While Laura and her father settle in for the night, she begins to hear strange noises, and the sounds are as if someone was walking around upstairs, crying, and dragging something along the floor. She wakes her father and asks if he could check out the upper floor and when he does, the noises suddenly become violent. When her father does not return to her, she then decides to get help. For a few minutes, you see Laura running around frantically searching for help. When she does finally find her father, he is, as luck would have it, dead.
What follows are typical, “scary haunted house” themed events that became progressively worse the longer I allowed the disc to play. Admittedly, I fast forward through much of the film. I simply could not take the lack of sufficient dialogue and impromptu, clichéd ‘surprise’ horrors. There were a couple of occasions in which the film went black, and I will admit startled me pretty good.
See her face?

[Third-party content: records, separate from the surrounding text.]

Sb 4.744 5.145 9.606
Sn 7.782 5.164 9.746
Sn 4.836 2.233 9.872
As 7.732 2.298 10.137
Sn 1.68 2.229 10.239
Sn 7.733 6.108 15.332
As 1.681 6.04 15.434
Sn 4.578 6.104 15.698
Sn 1.632 3.173 15.825
Hg 7.585 3.108 16.023
Sb 4.67 3.192 15.964
Hg 1.509 0.139 16.564
Sn 7.509 0.091 16.59
Sb 4.423 0.166 16.575
Sn 1.71 12.257 17.099
As 7.807 12.368 17.096
Sn 4.894 12.378 17.207
As 1.668 9.449 17.642
Sn 7.733 9.603 17.607
Sn 4.53 9.325 17.769
Sn 1.497 6.718 18.128
Hg 7.429 6.658 18.267
Sb 4.553 6.544 18.573

A (110) slab (6 As, 6 Hg, 6 Sb and 18 Sn atoms), relaxed in r2SCAN+rVV10 with the first 14 atoms held:
36
Lattice="8.8789 0 0 0.5349 9.5839 0 0 0 24.6791" pbc="T T F"
Sn 7.854 8.881 10.094
Sb 4.578 2.346 10.925
Sn 1.56 2.477 10.862
Hg 7.525 2.271 10.961
Sn 7.715 5.225 11.837
Sn 4.561 5.142 11.876
As 1.655 5.196 11.85
Sn 1.699 7.907 12.842
As 7.759 7.936 12.829
Sn 4.853 7.99 12.803
Hg 1.354 1.277 13.718
Sn 7.319 1.071 13.817
Sb 4.301 1.202 13.754
Sn 1.56 4.252 14.585
Sb 4.449 0.386 7.086
Hg 7.373 0.668 7.339
Sn 1.418 0.777 7.513
Sn 4.544 3.146 8.102
As 1.638 3.406 8.282
Sn 7.755 3.577 8.376
Sn 4.873 6.09 9.079
As 7.784 6.185 9.221
Sn 1.744 6.183 9.262
Sb 4.87 8.976 9.789
Hg 1.897 9.048 10.071
Hg 7.517 4.084 14.608
Sb 4.544 4.156 14.89
Sn 7.67 6.95 15.417
As 1.63 6.947 15.458
Sn 4.541 7.042 15.6
Sn 1.659 9.556 16.303
As 7.241 0.142 16.397
Sn 4.334 0.402 16.577
Sn 7.461 2.772 17.166
Hg 1.506 2.88 17.34
Sb 4.43 3.163 17.593

A (010) slab (6 As, 6 Hg, 6 Sb and 18 Sn atoms), relaxed in r2SCAN+rVV10:
36
Lattice="8.668 0 0 -0.5479 8.862 0 0 0 24.5888" pbc="T T F"
Sn 4.874 4.606 6.756
Sb 0.549 4.535 6.936
As 5.115 1.302 7.079
Hg 0.93 1.61 7.385
Sn 0.669 7.532 7.627
Sn 4.833 7.535 7.577
Sb 6.965 4.531 8.802
Sn 2.722 4.52 8.855
Sn 7.007 1.584 8.98
Sn 3.408 1.437 9.155
As 2.756 7.389 9.425
Hg 7.097 7.513 9.419
Hg 0.935 1.434 11.119
As 5.284 1.464 11.239
Sb 0.843 4.365 11.256
Sn 0.692 7.382 11.332
Sn 5.208 4.372 11.363
Sn 4.9 7.485 11.362
Sn 3.22 1.377 13.227
Sn 2.912 4.49 13.226
Sn 7.428 1.48 13.256
Sb 7.277 4.497 13.333
As 2.836 7.398 13.349
Hg 7.185 7.428 13.47
Hg 1.024 1.349 15.17
As 5.364 1.473 15.164
Sn 4.712 7.425 15.434
Sn 1.113 7.278 15.608
Sn 5.398 4.342 15.734
Sb 1.155 4.331 15.787
Sn 3.287 1.327 17.012
Sn 7.452 1.33 16.962
Hg 7.19 7.252 17.204
As 3.005 7.56 17.51
Sb 7.571 4.327 17.652
Sn 3.246 4.256 17.833

A (011) slab (6 As, 6 Hg, 6 Sb and 18 Sn atoms), relaxed in r2SCAN+rVV10:
36
Lattice="8.668 0 0 -0.5479 9.7744 0 0 0 24.8737" pbc="T T F"
Sn 5.412 0.156 7.477
Sb 7.853 6.479 7.504
Sn 0.786 9.46 7.467
Sn 3.379 6.59 7.628
As 5.387 2.739 8.413
Hg 1.104 2.426 8.498
Sb 1.255 5.314 9.139
Hg 7.052 8.817 9.058
Sn 5.703 5.544 9.199
As 2.905 8.862 9.167
Sn 7.206 1.759 10.158
Sn 3.576 1.908 10.204
Sn 0.746 7.987 10.813
Sn 4.911 8.081 11.052
Sb 7.308 4.605 11.502
Sn 2.852 4.466 11.673
Hg 1.008 0.877 11.994
As 5.334 0.914 12.196
As 2.786 7.121 12.678
Hg 7.113 7.158 12.879
Sn 5.268 3.568 13.201
Sb 0.812 3.43 13.372
Sn 2.661 9.728 13.821
Sn 7.374 0.047 14.06
Sn 4.544 6.127 14.669
Sn 0.914 6.276 14.716
Sn 2.417 2.491 15.675
Sb 6.865 2.721 15.734
As 4.667 8.947 15.706
Hg 0.52 8.992 15.815
Hg 7.016 5.609 16.376
As 2.733 5.295 16.461
Sn 4.741 1.445 17.245
Sb 0.267 1.556 17.37
Sn 2.708 7.879 17.397
Sn 6.786 8.349 17.407

A (001) slab (4 As, 4 Hg, 4 Sb and 12 Sn atoms), relaxed in r2SCAN+rVV10:
24
Lattice="4.1235 0 0 0 8.668 0 0 0 29.2686" pbc="T T F"
Hg 1.031 0.964 7.019
Sn 3.093 7.319 7.022
Sn 3.093 3.332 7.262
As 1.031 5.272 7.318
Sn 1.031 5.544 10.045
Sb 3.093 7.663 9.965
Sb 1.031 1.265 10.207
Sn 3.093 3.325 10.229
Hg 3.093 7.607 13.091
Sn 1.031 1.224 13.159
As 3.093 3.288 13.225
Sn 1.031 5.3 13.255
Sn 3.093 3.368 16.014
As 1.031 5.38 16.043
Sn 3.093 7.444 16.109
Hg 1.031 1.061 16.178
Sn 1.031 5.343 19.039
Sb 3.093 7.403 19.062
Sn 3.093 3.124 19.223
Sb 1.031 1.005 19.304
As 3.093 3.396 21.951
Sn 1.031 5.336 22.006
Sn 1.031 1.349 22.246
Hg 3.093 7.704 22.25

A (211) slab (8 As, 8 Hg, 8 Sb and 24 Sn atoms), relaxed in r2SCAN+rVV10 with the first 20 atoms held:
48
Lattice="9.7897 0 0 -2.9886 11.5852 0 0 0 25.4386" pbc="T T F"
Sn 0.247 0.296 10.836
As -0.582 3.061 10.902
Hg -2.046 8.875 10.902
Sn -1.364 5.847 10.979
As 2.804 1.062 11.743
Hg 1.279 6.834 11.743
Sn 0.597 9.862 11.667
Sn 1.975 3.827 11.81
Sn 5.439 1.831 12.698
Sn 4.836 4.779 12.741
Sb 3.951 7.597 12.726
Sb 3.335 10.599 12.713
Sn 8.299 2.783 13.629
As 7.471 5.548 13.695
Hg 6.007 11.362 13.695
Sn 6.689 8.334 13.772
Sn 1.849 0.764 14.46
As 1.067 3.55 14.536
Hg -0.458 9.321 14.536
Sn 0.239 6.315 14.603
Sb 7.444 2.561 6.998
Sn 5.494 11.472 7.182
Sn 0.16 3.386 8.227
Hg -0.432 6.386 8.153
Sn -1.069 9.515 8.242
As 1.165 0.603 8.271
Hg 2.905 4.417 8.981
Sn 3.692 1.426 9.146
Sn 2.249 7.445 9.06
As 1.455 10.162 9.113
Sn 6.628 2.249 9.711
Sn 4.22 10.838 9.823
Sb 5.649 5.048 9.948
Sb 4.997 8.027 9.991
Sb 2.29 10.169 15.448
Sb 4.626 1.563 15.49
Sn 3.066 7.358 15.615
Sn 3.647 4.362 15.727
Sn 6.583 5.185 16.293
As 5.831 8.034 16.325
Sn 5.038 10.751 16.378
Hg 7.37 2.194 16.458
Sn 0.325 3.225 17.211
As -0.68 6.007 17.168
Sn -1.434 8.681 17.197
Hg 0.917 0.224 17.285
Sn 1.792 6.724 18.257
Sb 2.831 4.05 18.44

A (21-1) slab (8 As, 8 Hg, 8 Sb and 24 Sn atoms), relaxed in r2SCAN+rVV10 with the first 18 atoms held:
48
Lattice="9.7897 0 0 3.9588 11.2905 0 0 0 24.9734" pbc="T T F"
Sn 11.031 8.937 10.224
Sb 5.455 1.425 11.003
Sn 7.441 7.039 11.025
Sn 6.308 4.252 11.082
Sb 8.294 9.865 11.105
Sn 2.717 2.354 11.883
As 3.672 5.084 11.982
Hg 5.621 10.727 12.003
Sn 4.581 7.822 12.102
Sn 10.905 5.871 12.871
Hg 9.864 2.967 12.971
As 11.813 8.609 12.992
Sn 8.809 0.049 13.09
Sb 7.192 3.828 13.868
Sn 8.044 6.655 13.948
Sn 9.178 9.442 13.891
Sb 6.072 0.978 13.971
Sn 4.454 4.757 14.749
Sn 8.936 1.031 6.853
As 8.324 3.66 7.432
Sn 9.464 6.202 7.487
Hg 10.601 10.872 7.688
Sn 5.84 4.418 8.191
Sb 6.736 7.277 8.16
Sb 7.768 10.184 8.216
Sn 4.37 1.847 8.296
Sn 1.003 0.007 9.013
Hg 4.019 8.365 9.137
As 1.971 2.701 9.281
Sn 2.854 5.417 9.296
Sn 9.137 3.44 10.009
Hg 8.175 0.581 10.206
As 10.129 6.215 10.212
Hg 3.351 1.822 14.767
As 5.356 7.479 14.762
Sn 6.349 10.253 14.965
Sn 12.631 8.276 15.678
As 13.514 10.993 15.692
Hg 11.467 5.328 15.837
Sn 10.523 2.396 15.961
Sn 7.157 0.556 16.678
Sb 7.718 3.51 16.757
Sb 8.749 6.417 16.814
Sn 9.645 9.276 16.783
Hg 4.885 2.822 17.286
Sn 6.022 7.491 17.486
As 7.161 10.033 17.541
Sn 2.59 1.372 18.12

A (101) slab (4 As, 4 Hg, 4 Sb and 12 Sn atoms), relaxed in r2SCAN+rVV10:
24
Lattice="4.1235 0 0 0 12.7855 0 0 0 25.823" pbc="T T F"
Sn 3.093 1.783 7.3
Sb 1.031 10.671 7.486
Hg 3.093 6.931 8.459
As 1.031 2.82 8.841
Sn 3.093 12.039 8.898
Sn 1.031 8.846 9.708
Sn 3.093 4.417 10.111
Sn 1.031 0.872 10.743
As 3.093 10.119 11.234
Hg 1.031 6.341 11.439
Sb 3.093 2.288 12.262
Sn 1.031 11.358 12.814
Sn 3.093 7.965 13.009
Sb 1.031 4.25 13.561
Hg 3.093 0.197 14.384
As 1.031 9.204 14.589
Sn 3.093 5.665 15.08
Sn 1.031 2.121 15.712
Sn 3.093 10.477 16.115
Sn 1.031 7.284 16.925
As 3.093 3.717 16.982
Hg 1.031 12.392 17.365
Sb 3.093 8.652 18.337
Sn 1.031 4.754 18.523

A (10-2) slab (6 As, 6 Hg, 6 Sb and 18 Sn atoms), relaxed in r2SCAN+rVV10 with the first 12 atoms held:
36
Lattice="4.1235 0 0 0 18.9836 0 0 0 25.8013" pbc="T T F"
Sn 3.093 0.137 11.186
Sb 1.031 12.176 11.467
Hg 3.093 5.159 11.683
As 1.031 17.297 12.058
Sn 3.093 10.241 12.321
Sn 1.031 3.136 12.822
Sn 3.093 15.487 12.98
Sn 1.031 8.382 13.481
As 3.093 1.326 13.743
Hg 1.031 13.464 14.118
Sb 3.093 6.447 14.335
Sn 1.031 18.486 14.615
Sn 3.093 7.718 7.344
Sb 1.031 1.723 7.424
Hg 3.093 12.463 7.91
As 1.031 5.956 8.014
Sn 3.093 18.713 8.193
Sn 3.093 3.936 8.699
Sn 1.031 10.535 8.951
Sn 1.031 16.356 9.405
As 3.093 8.854 9.893
Sb 3.093 14.483 10.137
Hg 1.031 2.074 10.223
Sn 1.031 6.91 10.541
Sn 3.093 11.713 15.26
Hg 3.093 16.549 15.578
Sb 1.031 4.14 15.664
As 1.031 9.769 15.908
Sn 3.093 2.267 16.396
Sn 3.093 8.088 16.85
Sn 1.031 14.687 17.102
Sn 1.031 18.894 17.608
As 3.093 12.667 17.788
Hg 1.031 6.16 17.891
Sb 3.093 16.9 18.377
Sn 1.031 10.905 18.458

Mine was like this the entire movie.
La Casa Muda’s possible charm is in the way the film was shot apparently, non-stop for the entire 80-minutes it’s depicted on screen. If this is so, then I have to say an impressive feat for director Gustavo Hernández and fortunate enough in theory that the film earned itself a remake. Directors Chris Kentis and Laura Lau thought it would be a superb idea to remake the partially successful (also shot in one take) Silent House, starring Elisabeth Olsen (Martha Marcy May Marlene). Instead of an abandoned house, she experienced her chills and thrills in her family’s posh lakeside retreat.
Now I will have to give it to Colucci, and her one-woman performance is phenomenal and believable. I just wish that the implied horror story was tight. The overall plot is challenging, but as I mentioned before, I found myself fast forwarding through a lot of it. Granted, it is a uniquely formatted horror-tale. However, I don’t care how much that damn camera shook; did nothing to make it a better film.